YMCA Guatemala is a longstanding partner of Y Care International and we have a history of supporting young people’s rights in country. Recently, Y Care International has been supporting the victims of the volcanic eruption that occurred in June 2018.
About the project
Y Care International has most recently helped the country through their emergency funding support. Following the volcanic eruption in June 2018, we’ve been supporting YMCA Guatemala to support one of the communities affected by the volcano.
The country’s history
Guatemala is one of the world’s most violent countries. The civil war that ended in 1996 left 200,000 people dead, 45,000 disappeared, 1 million displaced and a legacy of deeply entrenched violence over twenty years later.
Violence is widespread in marginalised urban and rural areas where state institutional presence is weak, absent or co-opted by corruption. Violent crime affects everyone, but young people are particularly vulnerable. 80% of victims are young people, of who many are members of gangs.
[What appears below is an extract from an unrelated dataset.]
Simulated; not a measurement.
{"property": "core-level binding energies and their shifts (XPS)", "surface": "bare RuAl(110)", "species": "SiCl2 (silicon dichloride), after a reaction on the surface. It is split into ClSi (bonded to the surface's Al and Ru) and Cl (bonded to the surface's Al and Ru). Within the adsorbate 1 Si–Cl bond opened.", "structure_from": "r²SCAN+rVV10 in our DFT code relaxed it, after a search with a learned potential. That search was for the whole adsorbate and met this product on the way, so other products may lie lower, and the barrier to it wasn't calculated. In that functional it lies at -4.40 eV from the clean slab and the free adsorbate.", "series": ["Core levels of the products of the adsorption of SiCl2 on bare silicides and aluminides, changing the compound"], "slab": "The slab was cut from the bulk crystal, with 4 atomic layers. The lowest 2 are held at the bulk's places. Here its cell has 32 Ru, 32 Al, Si and 2 Cl in all, on 1.00 nm², which makes 1.00 of the added species per nm².", "definition": "A binding energy is the energy that takes one electron out of that atom's core shell, with the other electrons relaxed and the nuclei held, as in the main line of an X-ray photoelectron spectrum (XPS). It counts from the Fermi level. For a shift from a gas, the clean face's work function is added. A shift is this line less the other, so that a positive one is a higher binding energy. Its initial-state part is the change in the depth of the shell's Kohn–Sham level without a hole, and its final-state part is the rest, which is negative where the hole is better screened. Satellites, multiplets and vibrations are left out.", "method": "Plane-wave PAW DFT in VASP 6.6.1, in r²SCAN, RPBE and PBEsol, all on that one structure, with a cutoff of 450 eV, real-space projectors, Gaussian smearing of 0.15 eV, a Γ-centred 3×3 mesh, and the Coulomb kernel cut off across the vacuum. The PAW files are Ru, Al_GW, Si_GW and Cl_GW. Each energy is the difference of two self-consistent total energies, with and without the hole (ΔSCF). The hole is spherical and has no spin, and the rest of the core is frozen. The runs have no spin. The electron goes to the Fermi level. Our own classical correction, for a charge and its mirror image with the calculated dipole, takes out the repulsion of the hole's periodic images. Charges are Bader's, from critic2, and count the hole's own. They're only a rough guide to a shift, since a hole makes its atom's basin swell, and the border between two atoms of one element moves easily. So a species' gain of Bader electrons overstates what the hole draws from the slab, most of all where its atom is bonded to the surface. A bond here is a distance within about 0.4 Å of the sum of two covalent radii.", "scale": "The calculation gives only differences, so each functional is made to match one measured line of each element, which no shift depends on: Si 2p3/2 at 107.1 eV in SiH4 gas (our estimate from the 107.3 eV that Ozaki et al., 2016 give for Si 2p, which we take for the doublet's centre); Cl 2p3/2 at 207.39 eV in HCl gas (as given by Beach, 1985); Al 2p3/2 at 72.7 eV from the Fermi level in aluminium (as given by Preobrajenski et al., 2021); Ru 3d5/2 at 280 eV from the Fermi level in ruthenium (as given by the X-Ray Data Booklet).", "known_errors": "Our lab check was on faces of metals, clean and with atoms or small molecules. r²SCAN missed 19 measured shifts of the substrate's own top atoms by 0.07 eV on average, or 20% of their mean size (RPBE by 0.06 eV and PBEsol by 0.06 eV), and by 0.1 at most, and had the right sign in 15 of the 15 of 0.2 eV or more. It missed 34 binding energies by 0.20 eV on average, or 0.05% (RPBE by 0.26 eV and PBEsol by 0.27 eV), and by 0.7 at most. In a change of those from one species or surface to another it missed by 0.29 eV, or 23% of the changes' mean size. That met our own marks. It had no case like this one, with such a species on this sort of substrate, so these values' errors may be larger. The scale of Al and Ru is set in a metallic crystal, and carries over to other materials less well. On such scales r²SCAN's binding energies of gases were off from measurements by -0.1 to +0.1 eV for Sn, -1.2 to -0.3 eV for Ti, -1.1 to -0.3 eV for Cr, +0.3 to +0.4 eV for Fe and +0.2 to +0.9 eV for Co (at most 0.3%), and no other element was tested. A distance between such a line and another element's has that error too, and shifts between like compounds should be surer. In the tests by which we chose the PAW files, r²SCAN's shifts between molecules differed on average from those of all-electron PySCF, whose whole core relaxes, by 0.06 eV for Si (2%; 6 molecules; 0.06 eV in the final-state part alone), 0.05 eV for Cl (2%; 7 molecules; 0.02 eV in the final-state part alone), 0.11 eV for Al (5%; 6 molecules; 0.07 eV in the final-state part alone) and 0.32 eV for Ru (5%; 3 molecules; 0.07 eV in the final-state part alone). In tests on Al, Cu or Ru, a line moved by 0.02 eV on average and 0.07 at most with the holes twice as far apart, at the same coverage (6 holes, in PBEsol); by 0.01 eV on average and 0.02 at most with a finer k-mesh (6 holes, in PBEsol); by 0.04 eV on average and 0.14 at most with a cutoff of 600 eV and exact projectors (6 holes, in r²SCAN). At the top of a tall species the holes' distance moved one by 0.11 eV. No thicker slab of a metal was tested. No shift of a surface species from a free molecule was checked against measurements, and such a one also has the error of the face's vacuum level. The lines are for this coverage, and include the field of the species in the other cells. In three PBEsol tests outside metals, a quarter of the coverage moved a line by 0.14 to 0.37 eV, or 14 to 27% of the species' change to the vacuum level. A line also depends on its structure: bonds 0.02 Å shorter moved one molecule's Hf 4f by 0.22 eV.", "substrate": {"about": "Its own lines are of a hole in a supercell of 128 atoms of the bulk crystal, at the slab's calculated lattice. The scales' crystals have lattices of their own, so even a pure metal's line can differ a little from the one that sets its scale.", "binding_energy_eV": {"Ru 3d5/2": {"r²SCAN": 278.67, "RPBE": 278.71, "PBEsol": 278.68}, "Al 2p3/2": {"r²SCAN": 71.62, "RPBE": 71.71, "PBEsol": 71.67}}, "clean_face's_work_function_eV": {"r²SCAN": 4.75, "RPBE": 4.58, "PBEsol": 4.8}, "work_function_with_the_species_in_r²SCAN_eV": 5.02}, "lines": [{"line": "Si 2p3/2", "atom": "Si1", "which_is": "Si in ClSi, bonded to Cl, and to 2 Ru and Al of the surface", "atoms_like_it_with_itself": 1, "bond_lengths_ang": {"Cl": [2.05], "surface Ru": [2.26, 2.27], "surface Al": [2.69]}, "height_over_the_clean_face's_outermost_heavy_atom_ang": 1.7, "binding_energy_eV": {"r²SCAN": 99.63, "RPBE": 99.67, "PBEsol": 99.78}, "shifts": [{"from": "free SiCl2's Si bonded to 2 Cl", "eV": {"r²SCAN": -4.85, "RPBE": -4.82, "PBEsol": -4.65}, "initial-state_part_in_r²SCAN_eV": -0.97, "final-state_part_in_r²SCAN_eV": -3.88}], "in_r²SCAN": {"bader_charge_without_and_with_the_hole_e": [1.08, 0.13], "species'_gain_of_bader_electrons_with_the_hole": 1.72, "correction_for_the_hole's_images_already_included_eV": 0.0}}, {"line": "Cl 2p3/2", "atom": "Cl2", "which_is": "Cl, bonded to Al and 2 Ru of the surface", "atoms_like_it_with_itself": 1, "bond_lengths_ang": {"surface Al": [2.43], "surface Ru": [2.47, 2.48]}, "height_over_the_clean_face's_outermost_heavy_atom_ang": 1.9, "binding_energy_eV": {"r²SCAN": 198.82, "RPBE": 198.88, "PBEsol": 198.95}, "shifts": [{"from": "free SiCl2's Cl bonded to Si", "eV": {"r²SCAN": -2.56, "RPBE": -2.59, "PBEsol": -2.4}, "initial-state_part_in_r²SCAN_eV": 0.53, "final-state_part_in_r²SCAN_eV": -3.09}], "in_r²SCAN": {"bader_charge_without_and_with_the_hole_e": [-0.63, -0.11], "species'_gain_of_bader_electrons_with_the_hole": 0.58, "correction_for_the_hole's_images_already_included_eV": -0.01}}, {"line": "Cl 2p3/2", "atom": "Cl3", "which_is": "Cl in ClSi, bonded to Si", "atoms_like_it_with_itself": 1, "bond_lengths_ang": {"Si": [2.05]}, "height_over_the_clean_face's_outermost_heavy_atom_ang": 3.8, "binding_energy_eV": {"r²SCAN": 198.98, "RPBE": 199.0, "PBEsol": 199.0}, "shifts": [{"from": "free SiCl2's Cl bonded to Si", "eV": {"r²SCAN": -2.41, "RPBE": -2.48, "PBEsol": -2.35}, "initial-state_part_in_r²SCAN_eV": 0.0, "final-state_part_in_r²SCAN_eV": -2.41}], "in_r²SCAN": {"bader_charge_without_and_with_the_hole_e": [-0.74, -0.08], "species'_gain_of_bader_electrons_with_the_hole": 0.89, "correction_for_the_hole's_images_already_included_eV": -0.09}}, {"line": "Al 2p3/2", "atom": "Al4", "which_is": "surface Al bonded to 6 Ru and 4 Al, and to Cl and Si of the species", "atoms_like_it_with_itself": 1, "bond_lengths_ang": {"Ru": [2.54, 2.54, 2.59, 2.59, 2.66, 2.67], "Al": [2.9, 2.94, 2.94, 3.01], "species Cl": [2.43], "species Si": [2.69]}, "height_over_the_clean_face's_outermost_heavy_atom_ang": 0.0, "binding_energy_eV": {"r²SCAN": 72.61, "RPBE": 72.65, "PBEsol": 72.62}, "shifts": [{"from": "the substrate's own line", "eV": {"r²SCAN": 1.0, "RPBE": 0.95, "PBEsol": 0.95}, "initial-state_part_in_r²SCAN_eV": 1.02, "final-state_part_in_r²SCAN_eV": -0.02}], "in_r²SCAN": {"bader_charge_without_and_with_the_hole_e": [1.99, 0.59], "correction_for_the_hole's_images_already_included_eV": 0.0}}, {"line": "Ru 3d5/2", "atom": "Ru5", "which_is": "surface Ru bonded to 6 Al and 4 Ru, and to Si of the species", "atoms_like_it_with_itself": 2, "bond_lengths_ang": {"Al": [2.56, 2.57, 2.59, 2.62, 2.62, 2.63], "Ru": [2.88, 2.99, 3.02, 3.1], "species Si": [2.26]}, "height_over_the_clean_face's_outermost_heavy_atom_ang": 0.1, "binding_energy_eV": {"r²SCAN": 278.82, "RPBE": 278.85, "PBEsol": 278.81}, "shifts": [{"from": "the substrate's own line", "eV": {"r²SCAN": 0.15, "RPBE": 0.14, "PBEsol": 0.13}, "initial-state_part_in_r²SCAN_eV": 0.13, "final-state_part_in_r²SCAN_eV": 0.02}], "in_r²SCAN": {"bader_charge_without_and_with_the_hole_e": [-1.97, -1.81], "correction_for_the_hole's_images_already_included_eV": 0.0}}, {"line": "Ru 3d5/2", "atom": "Ru6", "which_is": "surface Ru bonded to 6 Al and 4 Ru, and to Cl of the species", "atoms_like_it_with_itself": 2, "bond_lengths_ang": {"Al": [2.51, 2.58, 2.59, 2.6, 2.63, 2.66], "Ru": [2.93, 2.99, 3.0, 3.03], "species Cl": [2.48]}, "height_over_the_clean_face's_outermost_heavy_atom_ang": 0.1, "binding_energy_eV": {"r²SCAN": 278.65, "RPBE": 278.69, "PBEsol": 278.68}, "shifts": [{"from": "the substrate's own line", "eV": {"r²SCAN": -0.02, "RPBE": -0.02, "PBEsol": -0.01}, "initial-state_part_in_r²SCAN_eV": 0.11, "final-state_part_in_r²SCAN_eV": -0.13}], "in_r²SCAN": {"bader_charge_without_and_with_the_hole_e": [-1.54, -1.4], "correction_for_the_hole's_images_already_included_eV": 0.0}}], "agreement_of_the_functionals": {"shifts_whose_sign_they_agree_on": 5, "shifts_whose_sign_they_disagree_on": 0, "other_shifts_within_0.1_eV_of_zero_in_one_or_more": 1, "their_mean_span": "0.10 eV, or 6% of the shifts' mean size"}, "clean_face's_top_atoms'_binding_energies_in_r²SCAN_eV": ["Ru bonded to 6 Al and 4 Ru, 0.0 Å deep: 278.53", "Al bonded to 6 Ru and 4 Al, 0.0 Å deep: 71.71", "Al bonded to 8 Ru and 6 Al, 2.1 Å deep: 71.68", "Ru bonded to 8 Al and 6 Ru, 2.1 Å deep: 278.81"], "structure": {"about": "In Å, with z along the outward normal. The atoms with lines are numbered, and the rest of the species and the slab's nearest atoms follow.", "cell_ang": [[11.907, 0.0, 0.0], [-5.954, 8.42, 0.0], [0.0, 0.0, 21.0]], "atoms": ["Si1 0.00 0.00 0.00", "Cl2 -5.96 -4.87 0.21", "Cl3 0.00 -0.11 2.04", "Al4 -5.95 -6.35 -1.72", "Ru5 -1.55 -0.01 -1.66", "Ru6 -4.49 -4.13 -1.65", "Ru 1.55 0.00 -1.65", "Ru -7.42 -4.13 -1.64", "Al -3.00 -2.11 -1.71", "Ru -7.43 -6.28 -3.78", "Ru -4.48 -6.28 -3.78", "Al -8.90 -6.27 -1.68", "Al -5.96 -4.16 -3.77", "Al -3.01 -6.25 -1.68", "Al -5.96 -1.98 -1.75", "Al 0.00 0.02 -3.78", "Al 0.01 -2.12 -1.73", "Al -2.99 -4.18 -3.81", "Al -2.99 0.03 -3.86", "Ru -4.42 0.04 -1.73", "Ru -1.48 -2.08 -3.80", "Ru -4.46 -2.07 -3.81", "Ru -1.50 -4.20 -1.73"]}, "run_times": ["the ground state of a slab in VASP, in PBEsol and then RPBE and then r²SCAN (67 atoms): 916 s on 16 vCPUs (Intel Xeon).", "a core hole of a slab in VASP, in PBEsol and then RPBE and then r²SCAN, 6 runs (67 atoms): 720 to 1,760 s each on 16 vCPUs (AMD EPYC)."]}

Indigenous people – who make up 40% of the population figure highly among victims of violence. The culture of violence is fuelled by high inequality, poor education and health services, unemployment, family dysfunction, and limited livelihoods opportunities.
Young people in Guatemala are three times more likely to be unemployed than adults and one out of seven are currently looking for work.
How are we helping?
Y Care International has worked in Guatemala with the YMCA since 2011 supporting young people from marginalised ethnic groups in rural and urban communities, with a focus on youth leadership and violence prevention.
We have worked in communities, in schools, with families and governments to build supportive networks and safe spaces. Using sport and art as tools for youth development, our activities have reduced vulnerability to violence and enabled young people to transform their community spaces for safe sport and recreation activities.
We have equipped young people with skills in non-violent conflict resolution and with knowledge about their rights, reached out to families to reduce conflict at home, and engaged teachers in schools where young people face the threat of gang-related and peer violence.
What will we achieve?
Our emergency response targets a total of 915 people (100 youth, 300 children and 515 men/women)
These people currently living in 4 hostels and in the community of El Rodeo located in Escuintla and will be provided with basic health and hygiene, psycho-emotional support.